We were on our own this time. Aside from the little red car that had become our home for 14 hours a day for the past week, we had no protection. There was no Maasai guide to teach us the way of the bush, and no ranger to interpret the behaviour of wild animals for us. It was just us and the 7,523 square miles of Kruger National Park.
We’d become besotted with safaris after previous trips to Kenya, but this was our first self drive safari. After a week of successful journeys we nurtured a balance of anticipation and naïve bravery that had put us in various precarious situations, but we’d lived to tell our tales.
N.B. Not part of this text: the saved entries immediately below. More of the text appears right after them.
Estimates from a network trained on simulations (not simulated directly):

| crystal | space group | theory | predicted E$_{gap}$ [eV] |
|---|---|---|---|
| Li2 Mg1 O4 Ti1 | P2/m | ML-HSE06 | 4.06 |
| Hf1 Na1 O4 Rh1 | Imma | ML-HSE06 | 3.29 |
| Ba3 O9 Zn2 | R$\bar{3}$c | ML-HSE06 | 3.78 |
| C$_{6}$H$_{8}$Br$_{2}$N$_{2}$Pt | P2/c | ML-HSE06 | 3.17 |
| Ag2 As2 Se6 Sn1 | P$\bar{1}$ | ML-HSE06 | 0.92 |
| Ge1 H2 S3 | Imm2 | ML-HSE06 | 2.24 |
| K6SrSi4O12 | C2/m | ML-HSE06 | 5.77 |
| Mg1 N2 Ti1 | P2/c | ML-HSE06 | 1.40 |
| Ca1 Li3 Lu1 N4 Si1 | P2$_{1}$/m | ML-HSE06 | 3.24 |
| Rb2 Sn4 Tl1 Y1 | Cc | ML-HSE06 | 0.59 |
| As1 Sb1 Sr2 Zn1 | P4/mmm | ML-HSE06 | 0.00 |
| Cd3 Cs3 Mg3 P19 | Pc | ML-HSE06 | 2.31 |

That’s when it becomes dangerous – when success mixes with bravado and adrenaline you fail to notice circumstances emerging before your very eyes until it’s too late…
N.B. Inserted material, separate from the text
Values estimated by a neural network.

Calculations on AsSb in R3m, rhombohedral with ML-optB86b-vdW yield an E_f of -0.02 eV atom⁻¹.

Calculations on the interface of LaScO3 with BaTiO3 on a (001) SrHfO3 substrate with an ML model of a dielectric-dependent hybrid + spin-orbit coupling (remark: this method failed a lab check) yield a conduction band step from the first layer to the second layer of -2.76 eV.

On a quiet and uneventful afternoon safari drive, we stumbled upon a small group of buffalo by the side of the road. They lacked the skittish nature others had displayed so we decided to spend some time photographing them. Pulling up alongside them, we were bewitched by their calmness; youths mingled silently with adults who hardly registered our presence. Surrounded by dense bush, they were framed by acacia thorn bushes and an endless African sky that we’d come to love and admire.
Leaping into the back seats of the car provided my husband and I with a window each from which to observe and photograph the group. Working with a wide angle lens I began to lose perspective on the activity surrounding us. It wasn’t until I removed the camera from my eye that I noticed the group of buffalo had swollen in size until they surrounded the car in a silent semi-circle. Every single buffalo was transfixed on us. Their eyes locked with ours, their heads bowed and they stood in complete silence. Aside from the dust blowing as their breath hit the warm sand and the swarm of flies there was no movement. It was not until the bushes behind them began to shake that we realised the group we were interacting with were just the tip of the iceberg – we had pulled up alongside a herd of hundreds of buffalo and were blocking their path.
Our realisation came too late – buffalo blocked any route out and we were being approached by a huge male who was challenging the car face on. Wishing we could move invisibly, we slid into the front seats of the car and clicked our seat-belts on, fearing an ambush. It was a stand off for 30 seconds or so, during which time we fought the urge to switch the car engine on to retaliate.
When we finally decided the buffalo were too close for comfort and reached for the ignition we saw that we were flanked either side by other tourists in their cars, blocking any exit route we could try to take. The buffalo seemingly became aware of their presence at the same time we did, sending them into a blind panic. The silence turned to thunder as they began to stampede.
We were temporarily blinded from the action as their hooves threw up the ground around our car, casting huge dust clouds and covering us and all our belongings in a layer of fine red sand. As the ground hardened under their hooves we regained visibility…. in every direction there were running buffalo. I cast my eyes from rear view mirror to window, praying that our tiny red car would not act like a red rag to a bull. Meanwhile buffalo clambered over each other, racing to cross the road and gallop into the bush beyond. The young switched from right to left, left to right to escape the crushing hooves of the adults. We were trapped. There was nothing to do but watch. The only soundtrack was the stomping hooves and the blood thumping in my ears as my heart pounded stronger and stronger. I couldn’t find the time or peace of mind to curse us for our stupidity – nothing mattered but watching and remembering to breathe.
The stampede lasted for 10 minutes before it started to thin and we saw an opportunity to roll the car forward to escape the centre of the stampede. Doing so threw the stampede into an immediate halt and triggered the silent stares from the buffalo once more.
There is something unique about receiving an intense stare from a group of wild animals – time stands still and the respect is palpable. You feel a sense of connection, one which no words can replace. It’s a privileged glimpse into another intriguing world from which we could learn so much.